Expressing statements in positive way

Question

I have been working on this problem from Velleman's How to prove book:

Negate these statements and then reexpress the results as equivalent positive statements.
(a) There is someone in the freshman class who doesn’t have a roommate.

I solved the question like this:

F(x) = x is in the freshman class
R(x,y) = x has roommate y.

Original Statement:

• ∃x F(x) ∧ ¬R(x,y)

Negate:

• ¬∃x F(x) ∧ ∃y¬R(x,y)
• ∀x¬(F(x) ∧ ∃y¬R(x,y))
• ∀x¬F(x) ∨ ∀yR(x,y)
• ∀x∀y ¬F(x) ∨ R(x,y)
• ∀x∀y F(x) -> R(x,y)

And translated back to english like this:

Someone in the freshman class has a roommate.

I have been verifying my answers from here and according to it the solution is ∀x[F(x)→∃yR(x,y)]. Can somebody point out the right way of doing this?

Answer 1

The error is in the "formalization" of the first statement; you have to start with :

$∃x(F(x) \land \lnot ∃yR(x,y))$

because the "non-existence" of roommates is "relative to" the freshman student; thus, the second existential quantifier must be in the scope of the first one.

Denaying it, we have that [remember that : $\lnot(P \land Q)$ is equivalent to : $(\lnot P \lor \lnot Q)$] :

$∀x (\lnot F(x) \lor ∃yR(x,y))$

which is [remember that : $(\lnot P \lor Q)$ is equivalent to : $(P \rightarrow Q)]$ :

$∀x (F(x) \rightarrow ∃yR(x,y))$.

Answer 2

The problem here is in your original translation (we assume the universe of discourse to be people):

(a) There is someone in the freshman class who doesn’t have a roommate.

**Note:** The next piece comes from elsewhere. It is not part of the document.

Values estimated by a neural network for known or invented materials

With ML-HSE06 with spin–orbit coupling, we obtain for the AlGaN (Al content 93.75%)/InAlN (In content 25%) heterojunction on a (0001) GaN substrate (remark: this method failed a lab check) a conduction band offset of In0.25Al0.75N with respect to Al0.9375Ga0.0625N of -1.2 eV.
With ML-DFT (r2SCAN), we obtain for IrTc on an amorphous ZrO2 substrate (remark: a learned potential made the glass) an unrelaxed work of adhesion of 2.5 J/m^2.
With ML-DFT (r2SCAN), we obtain for triclinic Li2ZrCu2Se4 (P-1, no. 2) an incompressibility of 44 GPa.
Calculations on the (101) surface of Ca3Sc2O6 (I4/mmm) with ML-DFT (r2SCAN) yield a surface energy σ of 0.9 J/m^2.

Note that your original translation has left $y$ as a free variable.

I. "There exists someone $x$ ( such that $x$ isin the freshman class, and such that for all $y$, it is not the case that $x$ has roommate $y$.)"

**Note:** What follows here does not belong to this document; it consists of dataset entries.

ML estimates for possibly hypothetical materials (not first-principles results)

formula & functional & remark & result \\
\hline
a-Si-Sr-Al-O (cation ratio Si:Sr:Al = 52:36:12) & ML-r2SCAN & a learned potential made the glass & estimated gap with tail states 4.33 eV \\
a-Y-Si-O (cation ratio Y:Si = 58:42) & ML-HSE06 & a learned potential made the glass & estimated gap with tail states 5.58 eV \\
amorphous S93Mg7 oxynitride with 32% N & ML-r2SCAN & a learned potential made the glass & estimated gap with tail states 2.99 eV \\
a-Si$_{26}$Mg$_{16.6}$O$_{35}$N$_{22.4}$ & ML-r2SCAN & a learned potential made the glass & estimated gap with tail states 3.27 eV \\
amorphous Ga12As6Te69Se13 & ML-r2SCAN+D3 & a learned potential made the glass & estimated gap without tail states 0.95 eV \\
amorphous Si69Ta31 oxynitride with 40% N & ML-HSE06 & a learned potential made the glass & estimated gap with tail states 3.23 eV \\
a-Ta-Sc-Si-O (cation ratio Ta:Sc:Si = 50:38:12) & ML-r2SCAN & a learned potential made the glass & estimated gap with tail states 3.83 eV \\
amorphous Si31Ge18S41Se10 & ML-HSE06 & a learned potential made the glass & estimated gap without tail states 2.44 eV \\
amorphous Si97Au3 oxynitride with 37% N & ML-r2SCAN & a learned potential made the glass & estimated gap with tail states 3.17 eV \\
a-Si$_{23.5}$Sr$_{14}$Ti$_{3.7}$O$_{39.4}$N$_{19.4}$ & ML-HSE06 & a learned potential made the glass & estimated gap with tail states 3.49 eV \\
amorphous gallium-germanium-tellurium (14 at.% Ga, 6 at.% Ge and 80 at.% Te) & ML-r2SCAN+D3 & a learned potential made the glass & estimated gap without tail states 0.91 eV \\
amorphous silicon-arsenic-tellurium-selenium (13 at.% Si, 21 at.% As, 57 at.% Te and 9 at.% Se) & ML-r2SCAN+D3 & a learned potential made the glass & estimated gap without tail states 1.17 eV \\
amorphous arsenic-selenium (45 at.% As and 55 at.% Se) & ML-HSE06 & a learned potential made the glass & estimated gap without tail states 2.15 eV \\
a-Al-Ti-O (cation ratio Al:Ti = 74:26) & ML-r2SCAN & a learned potential made the glass & estimated gap with tail states 3.15 eV \\
amorphous germanium-arsenic-selenium (8 at.% Ge, 12 at.% As and 80 at.% Se) & ML-r2SCAN+D3 & a learned potential made the glass & estimated gap without tail states 1.68 eV \\
a-Y$_{20}$Si$_{11.6}$Sc$_{8.4}$O$_{47.9}$N$_{12}$ & ML-HSE06 & a learned potential made the glass & estimated gap with tail states 4.27 eV \\
amorphous arsenic-tellurium-selenium (25 at.% As, 34 at.% Te and 41 at.% Se) & ML-HSE06 & a learned potential made the glass & estimated gap without tail states 1.65 eV \\
amorphous Y50Mg30Ta10As10 oxide & ML-HSE06 & a learned potential made the glass & estimated gap with tail states 4.86 eV \\
a-Si-Mg-La-Al-O (cation ratio Si:Mg:La:Al = 60:21:12:7) & ML-r2SCAN & a learned potential made the glass & estimated gap with tail states 4.36 eV \\
amorphous Ta56Ge44 oxynitride with 14% N & ML-HSE06 & a learned potential made the glass & estimated gap with tail states 3.85 eV \\
amorphous germanium-antimony-selenium-sulfur (25 at.% Ge, 18 at.% Sb, 8 at.% Se and 49 at.% S) & ML-HSE06 & a learned potential made the glass & estimated gap without tail states 2.30 eV \\
amorphous germanium-antimony-selenium (3 at.% Ge, 21 at.% Sb and 76 at.% Se) & ML-HSE06 & a learned potential made the glass & estimated gap without tail states 1.55 eV \\
amorphous Al62Si38 oxynitride with 34% N & ML-HSE06 & a learned potential made the glass & estimated gap with tail states 4.27 eV \\
amorphous Te53Al27Sr20 oxynitride with 11% N & ML-HSE06 & a learned potential made the glass & estimated gap with tail states 3.56 eV \\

II. Alternatively, we can write this as "There exists someone $x$ (such that $x$ is in the freshman class and there is no one $y$ such that $x$ has roommate $y$.")

So this can be written, using your key, $$I.\;\;\exists x \Big(F(x) \land \forall y(\lnot R(x,y))\Big)$$

$$II. \;\;\exists x\Big(F(x) \land \lnot \exists y(R(x,y))\Big)$$

Note that $I$ becomes $II$ by taking the portion $\forall y \lnot (R(x, y))$ and writing this as $\lnot \exists y(R(x,y))$.

Now negating $(II)$, we have

$$\begin{align} \lnot\exists x\Big(F(x) \land \lnot \exists y(R(x, y))\Big) &\equiv \forall x\Big(\lnot\Big(F(x) \land \lnot \exists y(R(x,y))\Big)\Big) \\ \\ &\equiv \forall x\Big(\lnot F(x) \lor \lnot \lnot \exists y(R(x,y))\Big)\\ \\ &\equiv \forall x\Big(\lnot F(x) \lor \exists y(R(x, y))\Big)\\ \\ &\equiv \forall x\Big(F(x) \rightarrow \exists y(R(x, y))\Big) \end{align}$$

...which translates to "Every freshman has a roommate."